All publicly available pages on your website will be eventually found by search robots irrespective of whether they are present in your sitemap or not. Though, if your site is big enough, discovering individual deep pages may take more time due to a limited crawl budget.

In layman’s terms, using a sitemap, you provide search robots with direct page addresses to prioritize their crawling and indexing.

Sitemap abd website

From the image above, it’s clear that to find blue houses at the very bottom, search spider needs to pass through several green ones spending its resources. A sitemap allows locating all the houses on a single street.

It’s important to realize that while a sitemap helps search engines crawl your pages more effectively, it does not guarantee they will be indexed eventually. Search robots will evaluate those pages just as any other pages on the web and decide whether they are good enough to be shown in search or not.You can use a tool like IndexCheckr to check if your pages are indexed by Google.

1.2. When Exactly You Need a Sitemap

While a sitemap is undoubtedly a useful tool, it’s worth mentioning the specific cases when it’s essential.

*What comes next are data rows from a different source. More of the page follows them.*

Fe -14.246 0.375 16.487
Fe -9.125 0.375 16.487
Fe -4.003 0.375 16.487
Fe -11.686 4.101 16.487
Fe -6.564 4.101 16.487
Fe -1.443 4.101 16.487
C -10.663 0.827 17.727
C -5.542 0.827 17.727
C -0.42 0.827 17.727
Fe -12.387 1.845 17.727
Fe -7.265 1.845 17.727
Fe -2.144 1.845 17.727
Fe -14.948 2.631 17.727
Fe -9.826 2.631 17.727
Fe -4.704 2.631 17.727
C -13.224 3.649 17.727
C -8.102 3.649 17.727
C -2.981 3.649 17.727
Fe -14.246 0.375 18.966
Fe -9.125 0.375 18.966
Fe -4.003 0.375 18.966
Fe -11.686 4.101 18.966
Fe -6.564 4.101 18.966
Fe -1.443 4.101 18.966

The interface (24 C, 72 Fe, 70 H and 35 Ti atoms), relaxed in r2SCAN+rVV10:
201
Lattice="0 4.5169 0 -15.3648 0 0 0 0 35.84" pbc="T T F"
H -13.303 1.082 6.504
H -10.231 1.082 6.504
H -7.158 1.082 6.504
H -4.085 1.082 6.504
H -1.012 1.082 6.504
H -13.301 3.429 6.505
H -10.228 3.429 6.505
H -7.155 3.429 6.505
H -4.082 3.429 6.505
H -1.009 3.429 6.505
Ti -14.834 4.515 6.918
Ti -11.761 4.515 6.918
Ti -8.688 4.515 6.918
Ti -5.615 4.515 6.918
Ti -2.542 4.515 6.918
Ti -13.324 2.256 8.062
Ti -10.251 2.256 8.062
Ti -7.178 2.256 8.062
Ti -4.105 2.256 8.062
Ti -1.032 2.256 8.062
H -14.86 1.2 8.218
H -11.787 1.2 8.218
H -8.714 1.2 8.218
H -5.641 1.2 8.218
H -2.568 1.2 8.218
H -14.86 3.314 8.217
H -11.787 3.314 8.217
H -8.714 3.314 8.217
H -5.641 3.314 8.217
H -2.568 3.314 8.217
H -13.37 1.142 9.644
H -10.297 1.142 9.644
H -7.224 1.142 9.644
H -4.151 1.142 9.644
H -1.078 1.142 9.644
H -13.371 3.369 9.643
H -10.298 3.369 9.643
H -7.225 3.369 9.643
H -4.152 3.369 9.643
H -1.079 3.369 9.643
Ti -14.905 4.516 9.67
Ti -11.832 4.516 9.67
Ti -8.759 4.516 9.67
Ti -5.686 4.516 9.67
Ti -2.613 4.516 9.67
H -14.995 1.129 11.17
H -11.922 1.129 11.17
H -8.849 1.129 11.17
H -5.776 1.129 11.17
H -2.703 1.129 11.17
Ti -13.458 2.258 11.17
Ti -10.385 2.258 11.17
Ti -7.312 2.258 11.17
Ti -4.239 2.258 11.17
Ti -1.167 2.258 11.17
H -14.995 3.388 11.17
H -11.922 3.388 11.17
H -8.849 3.388 11.17
H -5.776 3.388 11.17
H -2.703 3.388 11.17
Ti -8.944 0.002 12.68
H -10.482 1.117 12.692
H -7.391 1.111 12.688
H -4.314 1.124 12.706
H -1.227 1.102 12.741
H -10.479 3.41 12.684
H -7.392 3.399 12.687
H -4.315 3.39 12.716
Ti -15.063 4.469 12.732
Ti -12.043 4.512 12.695
Ti -5.855 4.516 12.689
Ti -2.783 4.505 12.699
H -13.552 1.139 12.754
H -13.545 3.335 12.768
H -1.244 3.344 12.773
H -8.993 1.125 14.208
H -5.928 1.112 14.24
Ti -7.477 2.248 14.2
Ti -10.523 2.273 14.196
H -12.061 3.412 14.175
H -8.988 3.399 14.227
H -5.942 3.381 14.218
H -15.113 1.038 14.326
H -12.058 1.102 14.266
H -2.914 1.135 14.271
Ti -1.32 2.167 14.347
Ti -4.411 2.263 14.255
H -15.14 3.328 14.329
H -2.838 3.393 14.282
Ti -13.621 2.186 14.386
H -1.388 0.512 15.098
H -10.441 1.111 15.651
H -7.549 1.158 15.709
H -12.408 2.771 15.671
H -10.509 3.364 15.73
H -7.472 3.377 15.697
H -4.524 3.414 15.682
Ti -6.046 0.028 15.837
H -4.489 1.089 15.76
Ti -2.939 0.036 15.935
Ti -11.995 0.078 15.909
H -1.536 3.22 15.887
Ti -9.009 4.437 15.857
H -13.761 1.147 16.043
Ti -15.32 4.276 15.997
Fe -10.153 2.065 17.057
Fe -4.737 2.05 17.136
Fe -7.442 2.377 17.084
Fe -12.805 2.485 17.183
Fe -15.131 1.872 17.288
Fe -2.196 2.471 17.289
C -1.363 0.704 17.456
C -11.663 1.037 17.714
C -6.285 0.978 17.697
C -8.96 3.426 17.681
C -14.252 3.532 17.753
C -3.754 3.554 17.755
Fe -7.954 0.312 18.491
Fe -10.583 4.163 18.458
Fe -13.214 0.364 18.61
Fe -5.421 4.075 18.575
Fe -2.894 0.403 18.656
Fe -0.411 4.104 18.691
Fe -11.419 1.923 19.428
Fe -6.267 1.875 19.422
Fe -8.856 2.537 19.402
Fe -1.147 1.859 19.483
Fe -13.981 2.595 19.515
Fe -3.707 2.581 19.479
Fe -9.554 0.329 20.591
Fe -12.095 4.095 20.604
Fe -7.002 4.079 20.617
Fe -4.447 0.346 20.662
Fe -14.671 0.363 20.686
C -12.936 1.368 20.708
C -7.816 1.358 20.684
C -2.697 1.352 20.69
C -10.371 3.058 20.732
C -5.254 3.06 20.698
C -0.138 3.079 20.726
Fe -1.88 4.07 20.69
Fe -11.398 1.799 21.903
Fe -6.285 1.811 21.892
Fe -1.153 1.804 21.927
Fe -13.95 2.613 21.93
Fe -8.836 2.596 21.89
Fe -3.72 2.596 21.919
Fe -13.19 0.336 22.719
Fe -8.068 0.336 22.719
Fe -2.946 0.336 22.719
Fe -10.629 4.062 22.719
Fe -5.507 4.062 22.719
Fe -0.386 4.062 22.719
C -11.651 0.788 23.958
C -6.53 0.788 23.958
C -1.408 0.788 23.958
Fe -15.049 1.806 23.958
Fe -9.928 1.806 23.958
Fe -4.806 1.806 23.958
Fe -12.489 2.592 23.958
Fe -7.367 2.592 23.958
Fe -2.245 2.592 23.958
C -14.212 3.61 23.958
C -9.091 3.61 23.958
C -3.969 3.61 23.958
Fe -13.19 0.336 25.198
Fe -8.068 0.336 25.198
Fe -2.946 0.336 25.198
Fe -10.629 4.062 25.198
Fe -5.507 4.062 25.198
Fe -0.386 4.062 25.198
Fe -11.395 1.804 26.003
Fe -6.274 1.804 26.003
Fe -1.152 1.804 26.003
Fe -13.956 2.594 26.003
Fe -8.835 2.594 26.003
Fe -3.713 2.594 26.003
Fe -14.657 0.333 27.242
Fe -9.536 0.333 27.242
Fe -4.414 0.333 27.242
C -12.934 1.352 27.242
C -7.812 1.352 27.242
C -2.69 1.352 27.242
C -10.373 3.046 27.242
C -5.251 3.046 27.242
C -0.13 3.046 27.242
Fe -12.096 4.064 27.242
Fe -6.975 4.064 27.242
Fe -1.853 4.064 27.242
Fe -11.395 1.804 28.482
Fe -6.274 1.804 28.482
Fe -1.152 1.804 28.482
Fe -13.956 2.594 28.482
Fe -8.835 2.594 28.482
Fe -3.713 2.594 28.482
Fe -13.19 0.336 29.288
Fe -8.068 0.336 29.288
Fe -2.946 0.336 29.288
Fe -10.629 4.062 29.288
Fe -5.507 4.062 29.288
Fe -0.386 4.062 29.288

The strained slab of Pnma Fe3C(010) alone (24 C and 72 Fe atoms), relaxed in r2SCAN+rVV10:
96
Lattice="0 4.5169 0 -15.3648 0 0 0 0 25.6" pbc="T T F"
Fe -15.102 1.715 6.915
Fe -9.98 1.715 6.915
Fe -4.859 1.715 6.915
Fe -12.541 2.599 6.915
Fe -7.419 2.599 6.915
Fe -2.297 2.599 6.915
C -11.706 0.895 7.101
C -6.584 0.895 7.101
C -1.462 0.895 7.101
C -14.266 3.419 7.101
C -9.145 3.419 7.101
C -4.023 3.419 7.101
Fe -13.289 0.294 7.934
Fe -8.167 0.294 7.934
Fe -3.045 0.294 7.934
Fe -10.727 4.02 7.934
Fe -5.606 4.02 7.934
Fe -0.484 4.02 7.934
Fe -11.528 1.8 8.958
Fe -6.406 1.8 8.958
Fe -1.284 1.8 8.958
Fe -14.088 2.514 8.958
Fe -8.967 2.514 8.958
Fe -3.845 2.514 8.958
Fe -14.769 0.279 10.064
Fe -9.648 0.279 10.064
Fe -4.526 0.279 10.064
Fe -12.208 4.035 10.064
Fe -7.087 4.035 10.064
Fe -1.965 4.035 10.064
C -13.038 1.313 10.199
C -7.916 1.313 10.199
C -2.795 1.313 10.199
C -10.477 3.001 10.199
C -5.355 3.001 10.199
C -0.234 3.001 10.199
Fe -11.492 1.756 11.399
Fe -6.37 1.756 11.399
Fe -1.248 1.756 11.399
Fe -14.053 2.558 11.4
Fe -8.931 2.558 11.4
Fe -3.809 2.558 11.4
Fe -13.28 0.294 12.18
Fe -8.159 0.294 12.18
Fe -3.037 0.294 12.18
Fe -10.719 4.02 12.18
Fe -5.598 4.02 12.18
Fe -0.476 4.02 12.18
C -11.742 0.746 13.42
C -6.62 0.746 13.42
C -1.499 0.746 13.42
Fe -15.14 1.764 13.42
Fe -10.018 1.764 13.42
Fe -4.897 1.764 13.42
Fe -12.579 2.55 13.42
Fe -7.458 2.55 13.42
Fe -2.336 2.55 13.42
C -14.303 3.568 13.42
C -9.181 3.568 13.42
C -4.06 3.568 13.42
Fe -13.28 0.294 14.659
Fe -8.159 0.294 14.659
Fe -3.037 0.294 14.659
Fe -10.719 4.02 14.659
Fe -5.598 4.02 14.659
Fe -0.476 4.02 14.659
Fe -11.486 1.762 15.465
Fe -6.364 1.762 15.465
Fe -1.243 1.762 15.465
Fe -14.047 2.552 15.465
Fe -8.925 2.552 15.465
Fe -3.804 2.552 15.465
Fe -14.748 0.291 16.704
Fe -9.626 0.291 16.704
Fe -4.505 0.291 16.704
C -13.024 1.31 16.704
C -7.903 1.31 16.704
C -2.781 1.31 16.704
C -10.463 3.004 16.704
C -5.342 3.004 16.704
C -0.22 3.004 16.704
Fe -12.187 4.023 16.704
Fe -7.065 4.023 16.704
Fe -1.944 4.023 16.704
Fe -11.486 1.762 17.944
Fe -6.364 1.762 17.944
Fe -1.243 1.762 17.944
Fe -14.047 2.552 17.944
Fe -8.925 2.552 17.944
Fe -3.804 2.552 17.944
Fe -13.28 0.294 18.749
Fe -8.159 0.294 18.749
Fe -3.037 0.294 18.749
Fe -10.719 4.02 18.749
Fe -5.598 4.02 18.749
Fe -0.476 4.02 18.749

A website should have a sitemap if:

  • It’s new and lacks external incoming links (backlinks from other sites). How should robots discover your pages if they don't have backlinks from elsewhere on the web?
  • It’s huge and/or is regularly updated. Massive websites need to use crawl rate effectively to avoid spending it on low-quality and utility pages. Using a sitemap, you can also tell search engines about pages that got recently updated.
  • It has a complicated internal structure, deep and orphaned pages. Keep in mind that in this case, a sitemap is not a magic pill, you still need to work on proper website architecture and internal linking.
  • It contains rich media content. There are specific sitemaps for news, videos, and images.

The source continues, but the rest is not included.